Hmm. Here's another interesting observation. CKFW has a file of "stub" functions for NSPR. Included in that file is a stub implementation of the pointer tracker stuff. I gather than Bob intended for ckfw's stub version of the pointer tracker stuff to be used in nssckbi, rather then the real implementation in nss/lib/base. But the leak stacks being reported show that the nss/lib/base version is being used, not the stub version. I don't yet know why the stub versions are not used. Is THAT the real problem here? Is the real solution to cause nssckbi to use the stub version of the pointer tracker stuff?
RE the stub --- I believe the stub is old code, back when we were trying to keep PKCS #11 modules independent of NSPR. I don't believe the stubs are still in use. Instead, we simply link directly witn NSPR. The original purpose of the stubs were 1) to support explicit pkcs #11 locking semantics, and 2) worries about incompatible versions of NSPR in the address space. Both problems are anachronistic and do not play out in today's environments (where NSPR has binary compatibility guarentees and where OS's typically provide system level threads that all applications use). bob
Comment on attachment 305266 [details] [diff] [review] patch for lib/ckfw, v1 (checked in) r+. The primary problem with these memory leaks is noise in our leak detection. The fact that error paths may cause these leaks to reappear should not be an issue since these are all one-time startup leaks. bob
Bob, Should we remove that file of stubs, if we no longer intend to use it? If we no longer intend to use it, it would be bad if we accidentally did use it.
Comment on attachment 305266 [details] [diff] [review] patch for lib/ckfw, v1 (checked in) Checking in wrap.c; new revision: 1.16; previous revision: 1.15
Comment on attachment 282912 [details] [diff] [review] remove pointer tracker stacks from ignored file (checked in) Checking in ignored; new revision: 1.63; previous revision: 1.62
Nelson, Re: comment 21, I would say yes. Let's remove this dead code.
re comment 21 and comment 24... I concur.

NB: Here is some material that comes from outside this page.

Within DFT (PBEsol), NiCo2Sn2 in P3m1, No. 156 (remark: doubtful: it includes the strain energy of another functional's geometry) is found to have a formation energy per atom of 0.0 eV atom⁻¹. In2GaP2As in Cm was studied in AM05, where its formation energy per atom equals -0.2 eV atom⁻¹. ZrTaSi2 in Pmm2, No. 25 was studied in DFT (PBEsol) (remark: doubtful: it includes the strain energy of another functional's geometry), where its formation energy per atom equals -0.4 eV atom⁻¹. Within DFT (PBE), HfTi3Se5O3 in Pmm2, No. 25 (remark: doubtful: it includes the strain energy of another functional's geometry) is found to have a formation energy per atom of -1.7 eV atom⁻¹. Mg3ZnO4 in Cmmm was studied in DFT (PBE), where its formation energy per atom equals -2.3 eV atom⁻¹. K2CrAgBr6 in Fm-3m, No. 225 was studied in DFT (PBEsol), where its formation energy per atom equals -1.2 eV atom⁻¹. skutterudite LaOs4P12 was studied in AM05 (remark: doubtful: it includes the strain energy of another functional's geometry), where its formation energy per atom equals -0.7 eV atom⁻¹. Within DFT-LDA, HfVS4 in P-3m1, No. 164 (remark: doubtful: it includes the strain energy of another functional's geometry) is found to have a formation energy per atom of -1.4 eV atom⁻¹. Bi2FeAlO6 in P4/mmm was studied in r2SCAN meta-GGA (remark: doubtful: it includes the strain energy of another functional's geometry), where its formation energy per atom equals -1.7 eV atom⁻¹. Al2YSc3O9 in P3m1, No. 156 was studied in DFT (PBEsol), where its formation energy per atom equals -3.2 eV atom⁻¹. Within rVV10, PtTiMo2Te8 in Pmm2, No. 25 is found to have a formation energy per atom of -0.2 eV atom⁻¹. Within PBE+D3(BJ), MoSSe in P-6m2, No. 187 is found to have a formation energy per atom of -0.8 eV atom⁻¹. Within DFT-LDA, TaMoSe4 in P2/m, No. 10 is found to have a formation energy per atom of -0.6 eV atom⁻¹. Within r2SCAN meta-GGA, AgAs2 in Pnnm, No. 58 (remark: doubtful: it includes the strain energy of another functional's geometry) is found to have a formation energy per atom of 0.2 eV atom⁻¹. Within DFT (PBE), Hf3Ti2N5 in R-3m is found to have a formation energy per atom of -1.7 eV atom⁻¹. Be5Zn in P6/mmm, No. 191 was studied in r2SCAN meta-GGA (remark: doubtful: it includes the strain energy of another functional's geometry), where its formation energy per atom equals 0.1 eV atom⁻¹. Within PET-OMat-S+D3(BJ) (machine-learned potential), ordered W0.25Mo0.75S2 in Imm2, No. 44 is found to have a formation energy per atom of -1.0 eV atom⁻¹. hexagonal YPdAl in P-62m was studied in PET-OMat-S (machine-learned potential) (remark: doubtful: it relaxed to a cell whose proportions differ from the given one's by over 8%), where its formation energy per atom equals -0.9 eV atom⁻¹. YSc2N3 in P-3m1, No. 164 was studied in MS2 (remark: doubtful: it includes the strain energy of another functional's geometry), where its formation energy per atom equals -2.0 eV atom⁻¹. Within DFT-LDA, ordered In0.4Al0.6As in R3m, No. 160 is found to have a formation energy per atom of -0.3 eV atom⁻¹. LiV2O2F3 in Cc, No. 9 was studied in PBE+U, where its formation energy per atom equals -2.9 eV atom⁻¹. Within SevenNet-0 (machine-learned potential), MnFePd in P3m1, No. 156 (remark: not the ground state) is found to have a formation energy per atom of 0.0 eV atom⁻¹. Li2SnWO6 in R3, No. 146 was studied in DFT (PBE), where its formation energy per atom equals -2.0 eV atom⁻¹. Within TPSS, LuSr2VO6 in P4/mmm (remark: doubtful: it includes the strain energy of another functional's geometry) is found to have a formation energy per atom of -2.9 eV atom⁻¹.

I just needed to verify that I was in fact correct about it's usage before I agreed it could be removed (which I have now done).
Slavo, do there remain any pointerTracker leaks in the "ignored" file? Or is this bug fixed?
(In reply to comment #26) > Slavo, do there remain any pointerTracker leaks in the "ignored" file? > Or is this bug fixed? There is no pointerTracker bug in ignored file (I just checked logs and you removed it in February), so this bugs seems to be fixed.
Then I declare this bug to have been fixed.